Method of Acoustic Emission Data Quality Assessment and Fatigue Damage Monitoring for Aeronautical Structures

To address the challenges in monitoring micro-crack initiation and propagation in aeronautical structures using acoustic emission (AE) technology, including difficulties in extracting micro-damage features and low damage localization accuracy under noise interference, this study proposes a method that enhances aeronautical structural health monitoring through AE data quality assessment and fatigue damage monitoring for aeronautical structures. The method establishes an intelligent quality assessment model for AE signals based on a deep convolutional autoencoder, which extracts high-level features from raw AE data to achieve adaptive discrimination between crack-induced signals and noise, enabling automatic denoising of AE signals.
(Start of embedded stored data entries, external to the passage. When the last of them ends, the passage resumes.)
- B2 TiCo: r²SCAN+rVV10 volume 13 Å³/atom
- NbHfC₂ (P4/mmm, #123): BLYP (remark: doubtful: it includes the strain energy of another functional's geometry) energy relative to the R-3m order 12.88 meV/atom
- PbCu₂CaSe₄ (I-4, #82): MACE-MPA-0 (machine-learned potential) elastic constant C44 8.69 GPa
- gamma-Ge₃N₄: DFT-PBEsol shear modulus (Hill average) 168.2 GPa, Young's modulus (Hill average) 407.3 GPa; vs measured: shear modulus = 141 GPa (γ, spinel, nanoindentation)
DFT results

crystal  space group  case  method  remark  result  measured
YAgAl  P-6m2  (11-20) surface, 4.6 Å film  MACE-MPA-0 (machine-learned potential)  doubtful: the cells may differ in a second way, such as a distortion that only some of them made, so their differences needn't come from the stated change  surface energy 1.09 J/m²  -
BaLaAu4  I-4m2  (100) surface, 4.2 Å film  HISS  -  computed band gap 0.00 eV  -
FrInO$_2$  I-42d  -  MS-PBEl  doubtful: it includes the strain energy of another functional's geometry  energy of formation -1.36 eV per atom  -
Ti6Ni7  R-3m  -  DFT-PBEsol  -  density of states within about 0.4 eV of the Fermi level 1.120 states/eV per atom  -
Bi$_4$S$_5$Se(0 1 0) surface  C2/m  8.1 Å thick layer  PBEsol+D3  doubtful: it includes the strain energy of another functional's geometry  surface energy 0.48 J/m²  -
Ni2Ga2Al  -  (11-20) film, about 8 Å thick (on the ordered crystal's own axes), with In for the outermost Al  HISS  -  work function 4.68 eV  -
Lu$_2$ScCuO$_6$  P-1  -  MACE-MPA-0+D3(BJ) (machine-learned potential)  -  shear modulus (Hill average) 76.09 GPa; Young's modulus (Hill average) 199.1 GPa; highest zone-centre vibration of the computed cell 639.2 cm⁻¹; energy of mixing from Lu3CuO6 and Sc3CuO6 in the P-1 structure -3.354 meV/atom; Poisson's ratio (Hill average) 0.308; longitudinal speed of sound in a polycrystal 5.918 km/s  -
PtAu15  P-6m2  -  SevenNet-0 (machine-learned potential)  -  shear modulus (Hill average) 11.77 GPa; Young's modulus (Hill average) 34.34 GPa; elastic constant C11 162.5 GPa; elastic constant C12 135.6 GPa; elastic constant C13 129.8 GPa; elastic constant C33 157.5 GPa  -
SrCrF4  I4/mcm  neutral F vacancy, 24-atom cell  hybrid DFT (HSE06)  -  largest shift of a host atom 0.104 Å  -
AlCo$_7$Si$_8$  P1  intermediate pair  DFT (r2SCAN)  -  interaction energy of the pair (negative for attraction) 0.171 eV  -
HgGaTeI  P3m1  -  rVV10  -  mean electron mass 0.13 electron masses  -
uranium trioxide(1 0 0) surface  P2$_1$2$_1$2$_1$  10.4 Å thick layer  hybrid DFT (HSE06)  -  computed band gap 3.68 eV  bulk UO3 (phase not stated): band gap 2.3 eV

{"formula": "aniline adsorbed on 4H-SiC(0001), with one OH on each top Si atom", "case": "molecularly adsorbed at 1.02 per nm²", "xc": "HSE06-D3//r2SCAN+rVV10", "remark": "not checked against measurements; an idealized termination", "adsorption energy (negative if bound) [eV]": -0.64}
{"formula": "the gas-phase dissociation Re(OH)4 → Re(OH)3 + OH", "xc": "ωB97M-V//ωB97X-D3(BJ)", "remark": "not checked against measurements", "bond dissociation energy at 0 K [eV]": 3.37}
{"formula": "clean TiN(100)", "case": "reaction MoO2Br2 → MoO2Br* + Br* at a full inhibitor layer of acetylacetone (enol) (bound by Hacac → C5H7O2* + ½ H2; 3.4 per nm²), less one molecule per cell,, 1.78 nm² supercell, gas pressure 10 Pa", "xc": "transition-state theory on rev-vdW-DF2//r2SCAN+rVV10", "remark": "not checked against measurements; from a constrained structure, not a true saddle; the adsorbed precursor is ionized, so this holds only at about one per cell; the top may be a constrained point on the way into the layer; with estimated vibrations", "log10 of the net rate per site in s⁻¹, ignoring competing reactions (250 °C)": 3.8, "log10 of the net rate per site in s⁻¹, ignoring competing reactions (400 °C)": 3.0, "log10 of the net rate per site in s⁻¹, ignoring competing reactions (550 °C)": 2.5}
{"formula": "hydrogenated amorphous silicon nitride (SiN:H) with 20% H (modelled as Si44N62H26)", "case": "reaction Si-H + H2S → Si-SH + H2 of one molecule with one Si-H bond, at one 1.47 Å bond picked for a low transition state, with the attacked Si bonded to 1 H and 3 N, and the leaving H to 1 Si", "xc": "r2SCAN+rVV10", "remark": "this method missed its lab check on reaction energies; the glass is a bond-switching model", "free energy of reaction (each gas at 1 bar, with the by-product removed to the gas, 25 °C) [eV]": 0.17, "free energy of reaction (each gas at 1 bar, with the by-product removed to the gas, 400 °C) [eV]": 0.31, "free energy of reaction (each gas at 1 bar, with the by-product removed to the gas, 900 °C) [eV]": 0.45}
{"formula": "H2O adsorbed on bare amorphous Al2O3", "case": "coverage 0.90 per nm², reacted: split into OH (on Al) and H (on O), 1 O-H bond opened", "xc": "RPBE-D3//r2SCAN+rVV10", "remark": "not checked against measurements; one small patch, and a learned potential made the glass; other products may be lower", "reactive adsorption energy from the gas (negative if exothermic) [eV]": -1.83}
{"formula": "amorphous In-Ga-Zn-O (In:Ga:Zn = 2:1:1)", "case": "Ga atom (neighbours O at 1.82, 1.83, 1.84 and 1.89 Å; nearest metal Zn at 3.01 Å), defect-free, melt-quenched sample 3", "xc": "HSE06 ΔSCF on r2SCAN geometries", "remark": "not checked against measurements; a learned potential made the glass", "core-level Ga 2p binding-energy shift (relative to its element's mean in the defect-free film) [eV]": -0.21}
{"formula": "amorphous In-Ga-Zn-O (In:Ga:Zn = 1:2:1)", "case": "O atom (of a hydroxyl; neighbours In at 2.21 Å (which has 6 O), In at 2.25 Å (5 O); H at 0.977 Å; 0.98 Å from the defect) at interstitial H (charge +1; as a hydroxyl; nearest metals Ga at 2.4 Å, In at 2.6 Å, In at 2.7 Å, In at 2.9 Å and In at 3.0 Å)", "xc": "r2SCAN ΔSCF", "remark": "a learned potential made the glass; without the cell's charged background, about 0.2 eV higher per unit of positive charge", "core-level O 1s binding-energy shift (relative to its element's mean in the defect-free film) [eV]": 0.75}
{"formula": "phosphorus-doped SiGe (F-43m) with a dopant concentration of 8.7×10²⁰ atoms/cm³ (3.7% of the germanium replaced)", "case": "ordered alloy, periodically repeated neutral dopants, lattice constants fixed at the undoped r2SCAN values, no SOC", "xc": "LAK on r2SCAN geometries", "remark": "the same calculation in HSE06 missed its lab check", "optical effective mass (undoped host with as many electrons in rigid bands) [m_e]": 0.385, "unscreened plasma energy (undoped host with as many electrons in rigid bands) [eV]": 1.76}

{"formula": "Ca2RhPdN", "sg": "#123", "xc": "r2SCAN meta-GGA", "σ_abs/V for a small spherical nanoparticle in water at λ = 400–700 nm [μm²/μm³]": 30, "σ_abs/V for a small spherical nanoparticle in water at λ = 700–1350 nm [μm²/μm³]": 5.7}
{"formula": "Mg3Ag2Zn9", "sg": "#71", "xc": "r2SCAN meta-GGA", "σ_abs/V for a small spherical nanoparticle in water at λ = 400–700 nm [μm²/μm³]": 9.5, "σ_abs/V for a small spherical nanoparticle in water at λ = 700–1350 nm [μm²/μm³]": 2.2}
{"formula": "Ba2Ga3Al5", "sg": "Ibam", "xc": "r2SCAN meta-GGA", "σ_abs/V for a small spherical nanoparticle in water at λ = 400–700 nm [μm²/μm³]": 10, "σ_abs/V for a small spherical nanoparticle in water at λ = 700–1350 nm [μm²/μm³]": 4.4}
{"formula": "Sc8PSe3S3", "sg": "#166", "xc": "r2SCAN meta-GGA", "σ_abs/V for a small spherical nanoparticle in water at λ = 400–700 nm [μm²/μm³]": 31, "σ_abs/V for a small spherical nanoparticle in water at λ = 700–1350 nm [μm²/μm³]": 8.5}
{"formula": "SrRhPdBi2", "sg": "#11", "xc": "r2SCAN+rVV10", "σ_abs/V for a small spherical nanoparticle in water at λ = 400–700 nm [μm²/μm³]": 26, "σ_abs/V for a small spherical nanoparticle in water at λ = 700–1350 nm [μm²/μm³]": 6.3}
{"formula": "Pt4Cd3Al", "sg": "#123", "xc": "r2SCAN meta-GGA", "σ_abs/V for a small spherical nanoparticle in water at λ = 400–700 nm [μm²/μm³]": 21, "σ_abs/V for a small spherical nanoparticle in water at λ = 700–1350 nm [μm²/μm³]": 5.1}
{"formula": "Y2Pt2In3", "sg": "#12", "xc": "r2SCAN meta-GGA", "σ_abs/V for a small spherical nanoparticle in water at λ = 400–700 nm [μm²/μm³]": 20, "σ_abs/V for a small spherical nanoparticle in water at λ = 700–1350 nm [μm²/μm³]": 5.3}
{"formula": "Zr6InBi", "sg": "Amm2", "xc": "r2SCAN meta-GGA", "σ_abs/V for a small spherical nanoparticle in water at λ = 400–700 nm [μm²/μm³]": 14, "σ_abs/V for a small spherical nanoparticle in water at λ = 700–1350 nm [μm²/μm³]": 5.1}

DFT results

Crystal & Space group & Theory & Remark & Atomic volume [A^3/atom] & observed \\
\hline
Zr3Ti3CoSeS & P-6 & PBEsol & - & 16.2 & - \\
SrC2 & C2/m & HSE06 & - & 19.4 & SrC2 (I4/mmm): volume = 19.09 Å³/atom (diffraction) \\
ordered La2Ru2Al0.5Ga0.5 & C2 & PBEsol & - & 21.2 & - \\
BaAgO2 & Cmmm & HSE06 & - & 16.7 & - \\
YNi4Ge & Cmmm & PBEsol & - & 13.5 & - \\
ordered In0.8Al0.2As0.1P0.1Sb0.8 & C222 & PET-OMat-S (machine-learned potential) & - & 33.4 & - \\
copper cadmium tin oxide Cu3CdSn2O6 & P4mm & rev-vdW-DF2 & - & 12.9 & - \\
CdHg2Se3 & Cmc21 & PET-OMAD-S+D3(BJ) (machine-learned potential) & - & 27.6 & - \\
tin sulfide SnS & P4/nmm & MACE-MPA-0 (machine-learned potential) & doubtful: it relaxed to a cell whose proportions differ from the given one's by over 8% & 27.4 & SnS (Pnma): volume = 24.54 Å³/atom (diffraction) \\
ordered Hf1.5Zr1.5O & P1 & MACE-MPA-0 (machine-learned potential) & - & 17.8 & - \\
Mo-Rh-Co compound Mo2RhCo & Pmmm & optB88-vdW & - & 13.9 & - \\
Fe-Co compound Fe2Co3 & R-3m & MEAM (force field) & not the ground state & 11.3 & - \\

Calculated properties

Within PET-OMAD-S (machine-learned potential), a rhombohedral Ga4AlN2P3(11-20) slab (#160) (7.2 Å film) is found to have a surface energy γ of 0.60 J m-2.
Within HSE12s, the (0001) surface of Pt6Ga8Si (R-3) (10.5 Å film) (remark: doubtful: it includes the strain energy of another functional's geometry) is found to have a surface energy γ of 1.23 J m-2.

First-principles data

Calculations on the lanthanum gold palladium germanide LaAuPdGe2 in I-4m2 with PBEsol yield a formation energy from the elements of -0.78 eV atom⁻¹.
With optB86b-vdW, we obtain for Cs2Co4Se3S in Amm2 (remark: doubtful: it includes the strain energy of another functional's geometry) a formation energy from the elements of -0.57 eV atom⁻¹.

hybrid DFT (HSE06) gives MgHf2Pd3 (P4/mmm, tetragonal) a formation energy per atom of -0.8 eV per atom. SevenNet-0 (machine-learned potential) predicts that magnesium silicofluoride (MgSiF6) (Fm-3m, cubic) has a formation energy per atom of -3.3 eV per atom.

First-principles data

triclinic C<sub>17</sub>H<sub>22</sub>B<sub>10</sub> [P-1] was studied in HSE06+D3, where its a equals 6.817 angstrom, its unit-cell parameter b equals 11.69 angstrom, its unit-cell parameter c equals 12.68 angstrom, its density equals 1.232 g/cc, its mean NN distance equals 1.165 angstrom and its minimum first-shell distance around B equals 1.176 angstrom. As measured, C17H22B10 (P-1) has a = 6.971, b = 11.76, c = 12.98 Å (single crystal, 293 K, single-crystal X-ray diffraction, on the paper's own axes).
Within DFT-PBEsol, tetragonal La<sub>2</sub>RhNiB<sub>2</sub>N<sub>2</sub> [P-4m2] is found to have a formation enthalpy of -1.12 eV/atom.
Within DFT-r2SCAN, orthorhombic Sn<sub>3</sub>Si<sub>2</sub> [Imma] is found to have a formation enthalpy of 0.15 eV/atom.
cubic Cs<sub>2</sub>KRhCl<sub>6</sub> [Fm-3m] was studied in DFT-HSE06, where its strong optical absorption onset E<sub>onset</sub> at 10 μm⁻¹ equals 4.983 eV, its reflectivity at 589 nm equals 7.998 %, its 589 nm refractive index equals 1.789, its k at 589 nm equals 0.000, its 193 nm refractive index equals 2.552 and its k at 193 nm equals 0.319.
Within DFT-r2SCAN, CrB-type NbB (+0.75% biaxial strain in the (001) plane) is found to have an a of 3.321 angstrom, a unit-cell parameter b of 8.808 angstrom, a unit-cell parameter c of 3.154 angstrom, a density of 7.467 g/cc, a mean NN distance of 2.146 angstrom and a minimum first-shell distance around B of 1.876 angstrom. Experimentally, NbB (Cmcm) has a = 3.298, b = 8.724, c = 3.166 Å (diffraction, on the paper's own axes). Experimentally, unstrained NbB (Cmcm) has a density of 7.5 g/cm³ (theoretical (X-ray) density).
Within rVV10, cubic TiVFeCo [F-43m] (+1.6% biaxial strain in the (001) plane) is found to have a density of states within about 0.2 eV of the Fermi energy of 0.970 states/eV per atom, a mean magnitude of the group velocity on the Fermi surface of 2.236 10⁵ m/s, a spin polarization ratio near the Fermi energy of 63.11 % and a largest single-site spin moment (m<sub>max</sub>) of 1.095 Bohr magnetons.
Within rev-vdW-DF2, tetragonal TiCr<sub>5</sub>Tl<sub>2</sub> [P-4m2] is found to have a density of states within about 0.2 eV of the Fermi energy of 0.825 states/eV per atom.
Within DFT-PBEsol, monoclinic BaV<sub>3</sub>O<sub>8</sub> [C2/m] (on the lattice of CaV3O8) is found to have a magnetization M of 0.08 μB/atom.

Experimental validation is conducted using AE monitoring data collected from fatigue tests of aerospace aluminum alloy components. The results demonstrate that the proposed method yields average reconstruction errors of 0.007 and 0.020 for data from the early healthy stage and mid-to-late damage stage, respectively, achieving accurate differentiation between noise and damage signals. The detected damage initiation time is 22 min earlier than the macroscopic crack observation time in the experiment, proving effective for early warning during crack initiation and propagation. Compared to original localization maps, the damage progression localization after noise removal clearly reveals the long-term crack development trend. The experimental results demonstrate the potential applicability of the proposed method in engineering scenarios.